Wasat Party leader back to politics shortly after release

The chairman of the centrist Islamist Wasat Party Abul Ela Mady resumed his political activity on Saturday, a few days after his release from custody, according to sources.
 
Mady, who was released from detention last Wednesday, met with a delegation from Jama'a al-Islamiya, according to sources from the organization.
 
Giza Criminal Court had ordered Mady to be released for exceeding the permissible time limit of custody detention, which is two years. He had been detained over charges of inciting the violence which broke out between former president Mohamed Morsi’s supporters and opponents in Giza’s Bein al-Sarayat district in 2013, shortly after Morsi’s overthrow.
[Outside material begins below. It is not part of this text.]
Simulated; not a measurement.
{"reaction": "La(OiPr)3 → La(OH)(OiPr)2 + propene", "what": "Loss of an alkene from OiPr in triisopropoxolanthanum, in the gas", "ligands": {"OiPr": "isopropoxo", "OH": "hydroxo"}, "about": "Each species is calculated as one uncharged molecule in vacuum, in its lowest form found, whatever its form in a real solid, liquid or vapour. Molecules are chosen to fill series, and some have never been made.", "series": ["Loss of an alkene from OiPr in M(OiPr)3, in the gas", "Loss of an alkene from X in LaX3, in the gas"], "method": {"program": "The DFT code, in Gaussian basis sets, with all electrons and scalar relativity (X2C).", "structures": "Shapes, conformers and spins were searched with the learned potential OrbMol-v2. The lowest few of each spin were then relaxed in PBE0-D3(BJ), which also gave the harmonic vibrations. That used x2c-TZVPPall on C and H, and the energies' basis on other atoms.", "energies": "Single points on those structures, each with a search for lower electronic states, in x2c-TZVPPall (quadruple zeta from K on) with added diffuse functions, and with no counterpoise correction. Open shells are unrestricted, and so is a singlet where that lowers it. Each species has the spin that is lowest in ωB97M-V, which is the main method. ωB97M(2) is a double hybrid.", "CCSD(T)": "On restricted Hartree–Fock orbitals, in x2c-TZVPPall, plus MP2's change on going to x2c-QZVPPall with added diffuse functions. Hf to Hg instead have cc-pwCVTZ-PP and cc-pwCVQZ-PP, with core potentials. The valence is correlated, with any shells just under it, and the rest is frozen. It isn't extrapolated to a complete basis.", "thermal_terms": "An ideal gas at 1 bar, of rigid rotors with PBE0-D3(BJ)'s unscaled harmonic vibrations. The entropy of modes under about 100 cm⁻¹ is damped by Grimme's formula. Only one conformer counts, so entropies and free energies of floppy molecules are rough. All the methods share these terms, and the spin–orbit shift.", "charges_and_bond_orders": "Intrinsic charges and spin populations come from the DFT code's own form of intrinsic atomic orbitals, and bond orders are Wiberg–Mayer indices in similar orbitals.", "spin_orbit_coupling": "Its shift is that of self-consistent two-component PBE0, in a triple-zeta basis with spin–orbit core potentials on heavy atoms. A light degenerate radical has its first-order lowering instead, and a free F, Cl or Br atom has its hydride's shift plus that lowering (an atom's from the DFT code's built-in PBE atom)."}, "check_against_measurements": "This kind of step is unchecked, as the check had no such case. On 16 measured enthalpies of reductive elimination (of H2, CH4, SiH4 or a halogen, mostly from groups 13 and 14), ωB97M-V is off by a mean of 11 kJ/mol (3.7%), and passes the marks that were set beforehand.", "check_of_the_search": "Of 139 random reactions that were searched again, with 2.5 times the effort and other random starts, 0 of 263 species and 2 of 32 saddles came out over 4 kJ/mol lower. The largest fall in a barrier was 41 kJ/mol (13%). The reaction enthalpies moved by a mean of 0.1 kJ/mol (0.04%). That leaves out 1 whose repeat hadn't ended.", "products_less_reactants": {"enthalpy_at_298_K_kJ_per_mol": {"ωB97M-V": 63.1, "PBE0-D3(BJ)": 75.8, "r²SCAN-D4": 70.6, "ωB97M(2)": 66.8, "CCSD(T)": 63.1}, "agreement": "The 5 values agree on its sign. They span 13 kJ/mol, or 20% of ωB97M-V's.", "its_parts_kJ_per_mol": {"ωB97M-V electronic energy": 74.5, "spin–orbit shift": 0.1, "PBE0-D3(BJ) zero-point energy": -14.0, "heating to 298 K": 2.6}, "PBE0-D3(BJ)_entropy_at_298_K_J_per_mol_K": 183, "ωB97M-V_Gibbs_energy_at_1_bar_kJ_per_mol": {"298 K": 8, "500 K": -31, "700 K": -72}, "D3(BJ)_dispersion's_part_of_PBE0's_value_kJ_per_mol": 13.5}, "barrier": {"path": "One step, in the reactant's spin, in which a hydrogen moves from the alkyl group's second carbon to the ligand's donor atom, whose bond to that group breaks. No other mechanism was searched, and one may be faster.", "search": "It's the lowest found in 48 tries with the learned potential OrbMol-v2, refined in PBE0-D3(BJ). Only the potential's own saddle, which lies close by, was followed downhill to both sides.", "check_against_measurements": "This kind of step is unchecked, as the check had no such case. A check on 9 measured activation energies (of β-hydride elimination from alkyls of B, Al and Ga, and of the decay of SiH4, Si2H6 and GeH4) missed its marks, as only 5 gave a saddle in PBE0. With ωB97M-V added for such saddles, 9 of the same cases give one, and ωB97M-V is off by a mean of 10 kJ/mol (6.3%), and most on Si2H6, whose saddle lies under its products. Its changes between like molecules are 83% off, and too few are clear for a verdict.", "from_the_separate_reactants_to_the_saddle_without_tunnelling": {"enthalpy_at_298_K_kJ_per_mol": {"ωB97M-V": 270.2, "PBE0-D3(BJ)": 268.4, "r²SCAN-D4": 263.1, "ωB97M(2)": 273.6, "CCSD(T)": 273.6}, "agreement": "The 5 values agree on its sign. They span 11 kJ/mol, or 4% of ωB97M-V's.", "its_parts_kJ_per_mol": {"ωB97M-V electronic energy": 288.8, "spin–orbit shift": 0.1, "PBE0-D3(BJ) zero-point energy": -18.7, "heating to 298 K": 0.0}, "PBE0-D3(BJ)_entropy_at_298_K_J_per_mol_K": -3, "ωB97M-V_Gibbs_energy_at_1_bar_kJ_per_mol": {"298 K": 271, "500 K": 272, "700 K": 272}, "D3(BJ)_dispersion's_part_of_PBE0's_value_kJ_per_mol": -0.4}, "saddle_in_PBE0-D3(BJ)": {"imaginary_wavenumber_cm⁻¹": 1104, "breaking": [{"bond": "C–H", "length_Å": 1.656, "order": 0.31}, {"bond": "O–C", "length_Å": 1.576, "order": 0.72}], "forming": [{"bond": "O–H", "length_Å": 1.089, "order": 0.52}], "moving_hydrogen's_intrinsic_charge_e": 0.34, "centre's_intrinsic_charge_e": 1.26, "atoms_Å": "La 0.000 0.000 0.000; C -2.241 3.056 1.652; C -2.719 1.625 1.488; C -3.104 1.003 2.818; O -1.728 0.856 0.866; H -1.365 3.086 2.307; H -1.962 3.480 0.686; H -3.018 3.684 2.093; H -3.607 1.631 0.839; H -3.441 -0.025 2.677; H -3.907 1.566 3.298; H -2.242 0.990 3.490; C 2.190 -3.178 1.911; C 2.490 -2.013 1.081; C 2.351 -2.174 -0.416; O 1.333 -1.055 1.559; H 1.898 -4.079 1.374; H 1.134 -1.931 2.175; H 2.881 -3.375 2.725; H 3.391 -1.453 1.336; H 1.429 -2.722 -0.652; H 3.173 -2.778 -0.803; H 2.380 -1.224 -0.968; C 0.881 3.702 -1.743; C 1.816 2.512 -1.620; C 3.019 2.829 -0.750; O 1.127 1.409 -1.103; H 0.023 3.452 -2.369; H 0.513 3.993 -0.756; H 1.391 4.561 -2.186; H 2.176 2.249 -2.625; H 3.599 3.656 -1.166; H 2.692 3.111 0.254; H 3.670 1.958 -0.666"}}, "rates": {"method": "Transition-state theory for this one path, with no tunnelling or recrossing. It's capped where the step or its reverse would outrun the collisions of hard spheres 5 Å across. It's the forward rate alone, in the high-pressure limit, so a small molecule at a reactor's pressure can be far slower, and a surface far faster. The rates aren't checked against measurements, and an error of 10 kJ/mol changes one 8-fold at 300 °C. The methods share their entropies, whose error can be tenfold too, and isn't in the spread.", "200 °C": {"log10_of_the_rate_per_s": {"ωB97M-V": -17.0, "PBE0-D3(BJ)": -16.8, "r²SCAN-D4": -16.2, "ωB97M(2)": -17.4, "CCSD(T)": -17.4}, "spread_across_methods_in_powers_of_ten": 1.2, "in_ωB97M-V": {"set_by": "the saddle", "ΔH_kJ_per_mol": 271, "log10_of_the_prefactor_of_exp(−ΔH/RT)_per_s": 12.9}}, "300 °C": {"log10_of_the_rate_per_s": {"ωB97M-V": -11.7, "PBE0-D3(BJ)": -11.5, "r²SCAN-D4": -11.0, "ωB97M(2)": -12.0, "CCSD(T)": -12.0}, "spread_across_methods_in_powers_of_ten": 1.0, "in_ωB97M-V": {"set_by": "the saddle", "ΔH_kJ_per_mol": 271, "log10_of_the_prefactor_of_exp(−ΔH/RT)_per_s": 13.0}}, "400 °C": {"log10_of_the_rate_per_s": {"ωB97M-V": -7.9, "PBE0-D3(BJ)": -7.8, "r²SCAN-D4": -7.4, "ωB97M(2)": -8.2, "CCSD(T)": -8.2}, "spread_across_methods_in_powers_of_ten": 0.8, "in_ωB97M-V": {"set_by": "the saddle", "ΔH_kJ_per_mol": 271, "log10_of_the_prefactor_of_exp(−ΔH/RT)_per_s": 13.1}}}, "species": [{"species": "La(OiPr)3", "name": "triisopropoxolanthanum", "formula": "C9H21LaO3", "spin": "singlet", "starts_relaxed": {"by the learned potential": 48, "by DFT, until clearly higher": 2}, "in_PBE0-D3(BJ)": {"bonds_to_the_centre": [{"ligand": "OiPr", "count": 3, "distances_Å": {"La–O": 2.14}, "bond_order": 1.01, "relaxed_force_constant_N_per_m": 229, "ligand's_intrinsic_charge_e": -0.41}], "angles_degrees": {"O–La–O": [109, 110, 112]}, "centre's_charge_e": {"intrinsic": 1.22, "Bader": 2.14}, "dipole_moment_D": 3.05, "highest_filled_level_eV": -6.96, "orbital_gap_eV": 5.81, "zero_point_energy_kJ_per_mol": 764.3, "entropy_at_298_K_J_per_mol_K": 627, "strongest_harmonic_infrared_bands_[cm⁻¹,km/mol]": [[1018, 383], [1174, 368], [1189, 370], [2963, 232], [3121, 235]], "atoms_Å": "La 0.000 0.000 0.000; C -2.008 2.427 2.726; C -2.335 0.975 2.418; C -2.076 0.080 3.618; O -1.598 0.536 1.319; H -0.952 2.522 2.995; H -2.194 3.052 1.851; H -2.610 2.804 3.556; H -3.406 0.911 2.169; H -2.306 -0.959 3.375; H -2.683 0.377 4.477; H -1.022 0.137 3.906; C 2.233 -1.775 2.916; C 1.799 -2.509 1.658; C 0.944 -3.720 1.989; O 1.105 -1.646 0.812; H 2.818 -2.421 3.575; H 1.353 -1.429 3.467; H 2.841 -0.905 2.659; H 2.705 -2.860 1.138; H 0.043 -3.405 2.522; H 1.486 -4.430 2.619; H 0.640 -4.233 1.075; C 1.174 4.094 -0.272; C 2.034 2.845 -0.156; C 2.753 2.789 1.181; O 1.254 1.704 -0.332; H 0.667 4.118 -1.238; H 0.414 4.095 0.514; H 1.774 5.001 -0.174; H 2.795 2.878 -0.952; H 3.409 3.652 1.320; H 2.024 2.779 1.996; H 3.357 1.883 1.250"}}, {"species": "La(OH)(OiPr)2", "name": "hydroxodiisopropoxolanthanum", "formula": "C6H15LaO3", "spin": "singlet", "starts_relaxed": {"by the learned potential": 40, "by DFT, until clearly higher": 3}, "in_PBE0-D3(BJ)": {"bonds_to_the_centre": [{"ligand": "OH", "count": 1, "distances_Å": {"La–O": 2.15}, "bond_order": 1.01, "relaxed_force_constant_N_per_m": 230, "ligand's_intrinsic_charge_e": -0.44}, {"ligand": "OiPr", "count": 2, "distances_Å": {"La–O": 2.142}, "bond_order": 1.0, "relaxed_force_constant_N_per_m": 229, "ligand's_intrinsic_charge_e": -0.41}], "angles_degrees": {"O–La–O": [110, 115]}, "centre's_charge_e": {"intrinsic": 1.26, "Bader": 2.17}, "dipole_moment_D": 2.46, "highest_filled_level_eV": -7.07, "orbital_gap_eV": 5.93, "zero_point_energy_kJ_per_mol": 540.9, "entropy_at_298_K_J_per_mol_K": 545, "strongest_harmonic_infrared_bands_[cm⁻¹,km/mol]": [[517, 195], [1019, 192], [1174, 197], [1189, 185], [1209, 231]], "atoms_Å": "La 0.000 0.000 0.000; O 0.573 -0.889 -1.872; H 1.008 -1.288 -2.621; C 2.228 -1.880 2.930; C 0.710 -1.922 2.855; C 0.078 -1.312 4.095; O 0.265 -1.259 1.712; H 2.600 -2.427 3.799; H 2.568 -0.843 3.004; H 2.665 -2.322 2.033; H 0.400 -2.977 2.795; H 0.382 -0.266 4.192; H 0.382 -1.844 5.000; H -1.011 -1.348 4.024; C 2.482 2.724 1.913; C 1.628 3.037 0.696; C 2.480 3.452 -0.491; O 0.837 1.937 0.366; H 1.853 2.420 2.752; H 3.168 1.902 1.687; H 3.074 3.589 2.220; H 0.967 3.879 0.952; H 3.074 4.341 -0.264; H 3.163 2.642 -0.763; H 1.850 3.669 -1.355"}}, {"species": "propene", "name": "propene", "formula": "C3H6", "smiles": "C=CC", "spin": "singlet"}], "run_times": ["search over shapes, conformers and spins, with the learned potential OrbMol-v2, 3 runs (9 to 34 atoms): 18 to 282 s each on 4 vCPUs (AMD EPYC).", "PBE0-D3(BJ) relaxations and vibrations, in the DFT code, 2 runs (25 to 34 atoms): 726 to 760 s each on 16 vCPUs (AMD EPYC).", "single points in four functionals, with PBE0's charges and bond orders, in the DFT code, 3 runs (25 to 34 atoms): 169 to 483 s each on 16 vCPUs (AMD EPYC, Intel Xeon).", "PBE0-D3(BJ) relaxations and vibrations, in the DFT code (9 atoms): 12 s on 4 vCPUs (AMD EPYC).", "single points in four functionals, with PBE0's charges and bond orders, in the DFT code (9 atoms): 27 s on 4 vCPUs (AMD EPYC).", "PBE0 single points without and with spin–orbit coupling, in the DFT code, 2 runs (34 atoms): 39 to 52 s each on 16 vCPUs (AMD EPYC).", "CCSD(T) in a triple-zeta basis, and MP2 in a quadruple-zeta one, in the DFT code, 3 runs (25 to 34 atoms): 44 to 76 s each on one H200.", "PBE0 single points without and with spin–orbit coupling, in the DFT code (25 atoms): 28 s on 8 vCPUs (AMD EPYC).", "PBE0 single points without and with spin–orbit coupling, in the DFT code (9 atoms): 4 s on 4 vCPUs (AMD EPYC).", "CCSD(T) in a triple-zeta basis, and MP2 in a quadruple-zeta one, in the DFT code (9 atoms): 7 s on 8 vCPUs (AMD EPYC).", "search for the saddle point, with the learned potential OrbMol-v2 (34 atoms): 1,797 s on 4 vCPUs (AMD EPYC).", "PBE0-D3(BJ) saddle search and vibrations, in the DFT code (34 atoms): 903 s on 16 vCPUs (Intel Xeon)."]}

The incidents left 23 dead.
 
Mady was part of a government campaign of mass arrests during the crackdown on Islamists forces in the aftermath of the deadly dispersals of the sit-ins at Rabaa al-Adaweya and Nahda squares.
 
Jama'a al-Islamiya sources said the meeting discussed boycotting all political entities founded by the Muslim Brotherhood after Morsi’s overthrow, and the prospects for replacing them with a new alliance of Islamist and leftist groups opposing the incumbent government of President Abdel Fattah al-Sisi.
 
The Wasat Party withdrew in 2014 from the National Alliance to Support Legitimacy, the organization that had led protests demanding Morsi’s reinstatement before it was banned late 2014. Jama'a Islamiya is still grappling with internal calls to withdraw also.
 
The same sources said the Jama'a Islamiya delegation explained that boycotting the Brotherhood was a difficult choice given the fact that it shelters several fugitive Jama'a Islamiya leaders abroad.